_Problem details:_
Every line containing the word "r²SCAN" is to be copied from the data below.
Data Start Marker
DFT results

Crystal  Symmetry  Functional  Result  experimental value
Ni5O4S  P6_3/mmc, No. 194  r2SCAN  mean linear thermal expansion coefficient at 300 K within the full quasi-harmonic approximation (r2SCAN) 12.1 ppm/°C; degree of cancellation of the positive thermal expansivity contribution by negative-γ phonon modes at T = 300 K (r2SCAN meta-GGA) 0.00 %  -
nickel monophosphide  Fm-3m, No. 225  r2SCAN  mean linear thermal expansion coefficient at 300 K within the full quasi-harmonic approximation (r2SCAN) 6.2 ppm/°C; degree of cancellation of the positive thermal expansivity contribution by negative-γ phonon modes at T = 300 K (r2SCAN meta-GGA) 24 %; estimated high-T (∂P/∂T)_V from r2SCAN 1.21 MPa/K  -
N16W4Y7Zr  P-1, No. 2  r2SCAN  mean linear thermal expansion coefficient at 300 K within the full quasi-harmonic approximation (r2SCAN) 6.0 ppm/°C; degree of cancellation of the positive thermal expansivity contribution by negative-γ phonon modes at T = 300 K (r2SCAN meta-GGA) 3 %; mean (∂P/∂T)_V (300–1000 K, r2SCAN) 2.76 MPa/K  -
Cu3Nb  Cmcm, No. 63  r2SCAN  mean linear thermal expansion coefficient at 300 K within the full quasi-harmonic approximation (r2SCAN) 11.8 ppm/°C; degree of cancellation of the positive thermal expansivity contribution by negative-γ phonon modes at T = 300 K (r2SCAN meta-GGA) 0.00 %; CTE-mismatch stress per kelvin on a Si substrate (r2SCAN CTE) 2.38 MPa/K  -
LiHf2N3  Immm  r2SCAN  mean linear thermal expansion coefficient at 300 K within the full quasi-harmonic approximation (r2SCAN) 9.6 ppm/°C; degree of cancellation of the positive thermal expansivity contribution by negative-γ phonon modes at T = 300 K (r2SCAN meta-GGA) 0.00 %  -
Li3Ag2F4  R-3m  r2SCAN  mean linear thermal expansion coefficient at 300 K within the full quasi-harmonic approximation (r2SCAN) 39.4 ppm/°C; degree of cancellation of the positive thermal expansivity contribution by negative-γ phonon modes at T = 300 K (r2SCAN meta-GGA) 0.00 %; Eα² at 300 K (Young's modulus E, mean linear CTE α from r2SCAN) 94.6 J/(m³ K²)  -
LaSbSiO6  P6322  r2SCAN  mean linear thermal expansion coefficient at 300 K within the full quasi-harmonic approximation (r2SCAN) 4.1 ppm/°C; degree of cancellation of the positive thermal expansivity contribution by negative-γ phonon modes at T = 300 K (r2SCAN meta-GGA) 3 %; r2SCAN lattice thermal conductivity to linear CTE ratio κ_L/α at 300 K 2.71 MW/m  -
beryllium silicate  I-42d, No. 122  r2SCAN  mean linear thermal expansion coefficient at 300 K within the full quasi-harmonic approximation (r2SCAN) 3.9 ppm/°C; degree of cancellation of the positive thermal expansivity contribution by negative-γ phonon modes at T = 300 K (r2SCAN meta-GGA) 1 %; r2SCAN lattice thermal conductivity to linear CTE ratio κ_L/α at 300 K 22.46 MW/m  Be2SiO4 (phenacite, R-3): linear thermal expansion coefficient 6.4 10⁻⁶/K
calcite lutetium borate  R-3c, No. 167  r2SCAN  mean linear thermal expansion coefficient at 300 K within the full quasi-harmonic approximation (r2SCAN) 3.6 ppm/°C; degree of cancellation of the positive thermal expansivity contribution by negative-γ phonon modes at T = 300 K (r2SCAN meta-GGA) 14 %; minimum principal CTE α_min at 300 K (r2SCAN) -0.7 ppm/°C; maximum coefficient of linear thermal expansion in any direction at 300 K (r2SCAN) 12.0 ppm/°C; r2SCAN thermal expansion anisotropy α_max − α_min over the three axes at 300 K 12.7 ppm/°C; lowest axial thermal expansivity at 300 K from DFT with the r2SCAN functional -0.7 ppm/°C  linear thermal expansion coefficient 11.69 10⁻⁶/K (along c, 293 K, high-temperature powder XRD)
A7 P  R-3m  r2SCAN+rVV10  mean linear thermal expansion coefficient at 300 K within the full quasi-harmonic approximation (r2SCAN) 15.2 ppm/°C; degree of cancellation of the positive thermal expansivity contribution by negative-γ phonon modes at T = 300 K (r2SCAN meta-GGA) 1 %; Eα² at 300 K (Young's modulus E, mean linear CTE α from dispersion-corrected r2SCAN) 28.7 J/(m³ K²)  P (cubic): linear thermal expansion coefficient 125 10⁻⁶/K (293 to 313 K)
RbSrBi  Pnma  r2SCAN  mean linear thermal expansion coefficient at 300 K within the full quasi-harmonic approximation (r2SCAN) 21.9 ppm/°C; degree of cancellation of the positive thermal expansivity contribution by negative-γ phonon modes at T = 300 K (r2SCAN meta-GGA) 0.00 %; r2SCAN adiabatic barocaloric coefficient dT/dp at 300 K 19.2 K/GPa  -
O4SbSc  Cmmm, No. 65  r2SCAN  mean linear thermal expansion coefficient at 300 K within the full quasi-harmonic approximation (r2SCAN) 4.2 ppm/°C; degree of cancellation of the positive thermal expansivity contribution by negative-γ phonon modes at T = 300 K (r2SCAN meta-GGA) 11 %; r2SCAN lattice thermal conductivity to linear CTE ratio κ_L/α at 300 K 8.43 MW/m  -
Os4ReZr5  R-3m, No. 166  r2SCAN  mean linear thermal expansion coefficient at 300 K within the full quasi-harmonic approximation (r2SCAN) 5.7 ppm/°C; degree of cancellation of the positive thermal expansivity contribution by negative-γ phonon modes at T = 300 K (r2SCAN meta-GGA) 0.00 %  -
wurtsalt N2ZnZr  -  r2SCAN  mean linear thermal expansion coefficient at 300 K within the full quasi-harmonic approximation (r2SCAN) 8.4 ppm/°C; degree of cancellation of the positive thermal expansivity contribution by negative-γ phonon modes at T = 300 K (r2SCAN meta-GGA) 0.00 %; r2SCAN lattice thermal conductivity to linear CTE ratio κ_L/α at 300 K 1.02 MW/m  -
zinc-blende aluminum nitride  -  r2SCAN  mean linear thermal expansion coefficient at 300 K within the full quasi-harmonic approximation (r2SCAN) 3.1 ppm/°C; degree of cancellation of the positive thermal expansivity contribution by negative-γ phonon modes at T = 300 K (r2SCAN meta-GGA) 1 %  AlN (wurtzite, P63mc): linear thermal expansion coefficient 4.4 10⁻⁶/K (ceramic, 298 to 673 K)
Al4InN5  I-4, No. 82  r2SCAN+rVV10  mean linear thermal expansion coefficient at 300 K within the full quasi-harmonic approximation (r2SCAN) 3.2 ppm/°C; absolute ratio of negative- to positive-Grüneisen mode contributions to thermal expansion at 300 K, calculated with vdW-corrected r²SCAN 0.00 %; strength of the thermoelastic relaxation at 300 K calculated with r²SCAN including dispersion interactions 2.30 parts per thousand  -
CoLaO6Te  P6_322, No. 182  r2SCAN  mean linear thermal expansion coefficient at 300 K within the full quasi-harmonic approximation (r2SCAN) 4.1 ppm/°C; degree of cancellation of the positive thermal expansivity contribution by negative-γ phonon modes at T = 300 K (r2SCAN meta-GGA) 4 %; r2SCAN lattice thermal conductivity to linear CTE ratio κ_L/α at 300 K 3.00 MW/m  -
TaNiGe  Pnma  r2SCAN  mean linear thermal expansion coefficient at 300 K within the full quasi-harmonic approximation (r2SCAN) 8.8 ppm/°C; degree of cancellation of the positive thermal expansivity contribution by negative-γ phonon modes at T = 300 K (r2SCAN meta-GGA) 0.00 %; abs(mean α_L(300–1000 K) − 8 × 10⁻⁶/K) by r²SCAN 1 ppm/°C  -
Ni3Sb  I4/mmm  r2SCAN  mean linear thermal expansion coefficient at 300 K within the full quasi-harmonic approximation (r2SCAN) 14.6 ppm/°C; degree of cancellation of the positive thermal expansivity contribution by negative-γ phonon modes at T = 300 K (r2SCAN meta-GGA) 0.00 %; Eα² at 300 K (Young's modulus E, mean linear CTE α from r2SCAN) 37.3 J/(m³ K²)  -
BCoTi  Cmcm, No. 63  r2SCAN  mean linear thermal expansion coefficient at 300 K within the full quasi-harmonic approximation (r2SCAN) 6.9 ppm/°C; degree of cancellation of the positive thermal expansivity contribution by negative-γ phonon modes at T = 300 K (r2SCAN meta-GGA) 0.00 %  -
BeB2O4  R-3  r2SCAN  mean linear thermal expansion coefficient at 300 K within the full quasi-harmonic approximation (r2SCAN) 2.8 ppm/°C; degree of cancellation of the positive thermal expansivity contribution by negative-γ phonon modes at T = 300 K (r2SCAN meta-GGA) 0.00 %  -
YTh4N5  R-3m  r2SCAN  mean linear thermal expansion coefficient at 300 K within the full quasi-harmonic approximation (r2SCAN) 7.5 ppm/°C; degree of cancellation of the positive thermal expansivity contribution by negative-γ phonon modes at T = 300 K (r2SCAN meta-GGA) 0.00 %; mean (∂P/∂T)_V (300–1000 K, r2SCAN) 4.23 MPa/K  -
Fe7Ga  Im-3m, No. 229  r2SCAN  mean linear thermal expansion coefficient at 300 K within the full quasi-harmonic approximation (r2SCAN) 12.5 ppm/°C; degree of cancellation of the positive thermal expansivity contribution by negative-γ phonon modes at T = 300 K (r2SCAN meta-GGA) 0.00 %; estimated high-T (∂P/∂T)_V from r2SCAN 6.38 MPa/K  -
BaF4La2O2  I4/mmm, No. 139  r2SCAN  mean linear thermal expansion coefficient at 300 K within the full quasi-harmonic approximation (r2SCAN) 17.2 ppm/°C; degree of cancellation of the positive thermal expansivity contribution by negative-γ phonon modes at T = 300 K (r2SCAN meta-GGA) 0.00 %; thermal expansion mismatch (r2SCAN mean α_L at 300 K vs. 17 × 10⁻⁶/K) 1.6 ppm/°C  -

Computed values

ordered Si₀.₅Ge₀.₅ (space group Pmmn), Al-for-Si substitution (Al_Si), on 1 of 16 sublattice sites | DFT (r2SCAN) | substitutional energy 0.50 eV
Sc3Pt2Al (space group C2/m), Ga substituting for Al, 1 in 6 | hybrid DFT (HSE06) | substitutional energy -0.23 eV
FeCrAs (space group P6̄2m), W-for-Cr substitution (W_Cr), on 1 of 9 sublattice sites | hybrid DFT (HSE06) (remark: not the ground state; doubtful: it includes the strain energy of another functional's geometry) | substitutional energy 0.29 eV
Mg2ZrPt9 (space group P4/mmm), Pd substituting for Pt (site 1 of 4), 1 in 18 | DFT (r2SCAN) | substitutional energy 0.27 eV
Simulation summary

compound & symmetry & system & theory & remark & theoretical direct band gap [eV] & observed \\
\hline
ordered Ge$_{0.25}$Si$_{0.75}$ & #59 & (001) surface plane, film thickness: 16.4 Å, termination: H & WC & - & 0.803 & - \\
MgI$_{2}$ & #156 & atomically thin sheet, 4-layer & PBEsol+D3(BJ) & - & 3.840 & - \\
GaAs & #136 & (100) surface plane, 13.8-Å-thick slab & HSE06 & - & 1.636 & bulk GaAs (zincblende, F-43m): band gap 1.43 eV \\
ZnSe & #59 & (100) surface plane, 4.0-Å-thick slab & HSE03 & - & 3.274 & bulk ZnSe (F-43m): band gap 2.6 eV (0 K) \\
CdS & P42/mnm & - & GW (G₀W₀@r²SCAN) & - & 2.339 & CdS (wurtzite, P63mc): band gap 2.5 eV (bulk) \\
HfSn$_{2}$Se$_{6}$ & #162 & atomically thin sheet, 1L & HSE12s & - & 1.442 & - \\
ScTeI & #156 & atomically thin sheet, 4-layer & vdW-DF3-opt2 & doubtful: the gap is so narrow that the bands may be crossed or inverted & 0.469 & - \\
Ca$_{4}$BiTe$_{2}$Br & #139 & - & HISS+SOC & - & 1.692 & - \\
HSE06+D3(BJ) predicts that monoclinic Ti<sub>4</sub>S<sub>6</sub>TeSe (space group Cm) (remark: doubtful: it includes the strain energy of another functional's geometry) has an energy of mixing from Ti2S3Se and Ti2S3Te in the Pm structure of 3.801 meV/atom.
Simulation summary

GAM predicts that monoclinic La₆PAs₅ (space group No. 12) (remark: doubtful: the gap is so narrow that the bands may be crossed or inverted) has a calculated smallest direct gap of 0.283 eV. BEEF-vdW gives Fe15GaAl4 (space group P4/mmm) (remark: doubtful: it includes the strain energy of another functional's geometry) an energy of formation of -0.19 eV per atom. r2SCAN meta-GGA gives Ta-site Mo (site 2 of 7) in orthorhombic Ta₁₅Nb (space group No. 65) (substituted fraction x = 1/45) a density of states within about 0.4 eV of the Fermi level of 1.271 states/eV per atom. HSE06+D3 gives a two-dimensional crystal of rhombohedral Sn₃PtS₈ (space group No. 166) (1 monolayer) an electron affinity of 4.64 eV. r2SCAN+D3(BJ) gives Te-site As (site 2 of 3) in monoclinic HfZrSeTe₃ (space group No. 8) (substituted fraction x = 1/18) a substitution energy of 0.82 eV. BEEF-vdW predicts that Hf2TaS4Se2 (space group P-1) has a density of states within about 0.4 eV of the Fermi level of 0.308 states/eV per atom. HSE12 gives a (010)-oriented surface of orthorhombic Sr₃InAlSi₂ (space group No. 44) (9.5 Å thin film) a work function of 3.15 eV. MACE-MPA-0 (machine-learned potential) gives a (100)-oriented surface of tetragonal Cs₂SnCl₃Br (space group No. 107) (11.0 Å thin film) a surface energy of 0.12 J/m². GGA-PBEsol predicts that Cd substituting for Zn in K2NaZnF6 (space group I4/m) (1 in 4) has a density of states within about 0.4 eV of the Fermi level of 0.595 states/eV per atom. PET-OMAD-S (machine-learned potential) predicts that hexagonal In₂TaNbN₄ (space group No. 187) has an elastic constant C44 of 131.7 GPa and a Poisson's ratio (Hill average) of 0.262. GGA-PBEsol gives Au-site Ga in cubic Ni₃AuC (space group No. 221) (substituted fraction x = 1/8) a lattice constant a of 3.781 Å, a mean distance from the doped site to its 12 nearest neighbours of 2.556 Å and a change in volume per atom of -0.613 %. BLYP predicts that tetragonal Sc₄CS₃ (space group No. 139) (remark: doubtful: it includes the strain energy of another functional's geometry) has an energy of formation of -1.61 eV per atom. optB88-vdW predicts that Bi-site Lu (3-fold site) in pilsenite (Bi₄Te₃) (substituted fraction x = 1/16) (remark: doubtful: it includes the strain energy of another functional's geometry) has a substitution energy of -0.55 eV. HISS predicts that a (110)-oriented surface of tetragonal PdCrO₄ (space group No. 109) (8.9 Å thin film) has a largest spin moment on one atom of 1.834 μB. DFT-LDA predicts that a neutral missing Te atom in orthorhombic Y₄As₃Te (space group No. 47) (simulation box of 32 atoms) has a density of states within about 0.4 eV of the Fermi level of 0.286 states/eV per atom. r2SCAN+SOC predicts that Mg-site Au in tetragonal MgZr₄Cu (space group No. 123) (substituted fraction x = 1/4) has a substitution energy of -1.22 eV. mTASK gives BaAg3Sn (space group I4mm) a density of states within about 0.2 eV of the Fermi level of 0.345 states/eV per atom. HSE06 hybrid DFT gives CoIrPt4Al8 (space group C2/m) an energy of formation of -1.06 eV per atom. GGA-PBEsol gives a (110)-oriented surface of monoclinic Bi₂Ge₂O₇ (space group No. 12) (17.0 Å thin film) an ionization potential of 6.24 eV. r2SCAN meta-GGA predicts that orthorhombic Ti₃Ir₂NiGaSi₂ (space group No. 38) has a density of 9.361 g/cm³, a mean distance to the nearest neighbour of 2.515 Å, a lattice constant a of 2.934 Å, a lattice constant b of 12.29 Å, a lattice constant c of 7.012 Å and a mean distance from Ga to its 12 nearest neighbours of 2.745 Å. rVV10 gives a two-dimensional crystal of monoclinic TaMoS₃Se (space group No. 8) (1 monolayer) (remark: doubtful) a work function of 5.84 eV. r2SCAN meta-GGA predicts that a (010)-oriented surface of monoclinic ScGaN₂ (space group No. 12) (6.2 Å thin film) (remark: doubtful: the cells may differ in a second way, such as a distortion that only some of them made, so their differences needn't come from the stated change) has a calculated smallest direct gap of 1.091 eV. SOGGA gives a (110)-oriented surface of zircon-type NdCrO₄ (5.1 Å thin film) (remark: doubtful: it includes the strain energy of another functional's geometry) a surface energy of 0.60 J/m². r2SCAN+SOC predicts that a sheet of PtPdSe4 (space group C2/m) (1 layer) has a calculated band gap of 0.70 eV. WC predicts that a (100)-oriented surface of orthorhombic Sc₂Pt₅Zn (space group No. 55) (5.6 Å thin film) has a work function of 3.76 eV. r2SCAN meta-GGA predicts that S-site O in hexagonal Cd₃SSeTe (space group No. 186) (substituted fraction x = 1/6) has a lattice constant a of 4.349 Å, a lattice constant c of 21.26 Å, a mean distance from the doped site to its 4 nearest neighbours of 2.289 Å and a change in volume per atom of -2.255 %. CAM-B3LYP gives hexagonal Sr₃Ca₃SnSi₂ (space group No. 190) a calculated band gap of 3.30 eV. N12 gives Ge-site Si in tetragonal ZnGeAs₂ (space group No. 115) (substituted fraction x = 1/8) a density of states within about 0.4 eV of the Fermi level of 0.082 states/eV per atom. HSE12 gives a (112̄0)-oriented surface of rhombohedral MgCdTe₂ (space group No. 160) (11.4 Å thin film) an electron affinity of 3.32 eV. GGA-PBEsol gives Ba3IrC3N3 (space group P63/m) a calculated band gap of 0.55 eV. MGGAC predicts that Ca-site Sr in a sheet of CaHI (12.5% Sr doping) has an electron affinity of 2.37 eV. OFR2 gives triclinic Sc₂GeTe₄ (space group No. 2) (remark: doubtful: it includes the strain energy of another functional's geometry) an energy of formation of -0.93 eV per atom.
Data End Marker
_Solution:_
Al4InN5  I-4, No. 82  r2SCAN+rVV10  mean linear thermal expansion coefficient at 300 K within the full quasi-harmonic approximation (r2SCAN) 3.2 ppm/°C; absolute ratio of negative- to positive-Grüneisen mode contributions to thermal expansion at 300 K, calculated with vdW-corrected r²SCAN 0.00 %; strength of the thermoelastic relaxation at 300 K calculated with r²SCAN including dispersion interactions 2.30 parts per thousand  -
TaNiGe  Pnma  r2SCAN  mean linear thermal expansion coefficient at 300 K within the full quasi-harmonic approximation (r2SCAN) 8.8 ppm/°C; degree of cancellation of the positive thermal expansivity contribution by negative-γ phonon modes at T = 300 K (r2SCAN meta-GGA) 0.00 %; abs(mean α_L(300–1000 K) − 8 × 10⁻⁶/K) by r²SCAN 1 ppm/°C  -
CdS & P42/mnm & - & GW (G₀W₀@r²SCAN) & - & 2.339 & CdS (wurtzite, P63mc): band gap 2.5 eV (bulk) \\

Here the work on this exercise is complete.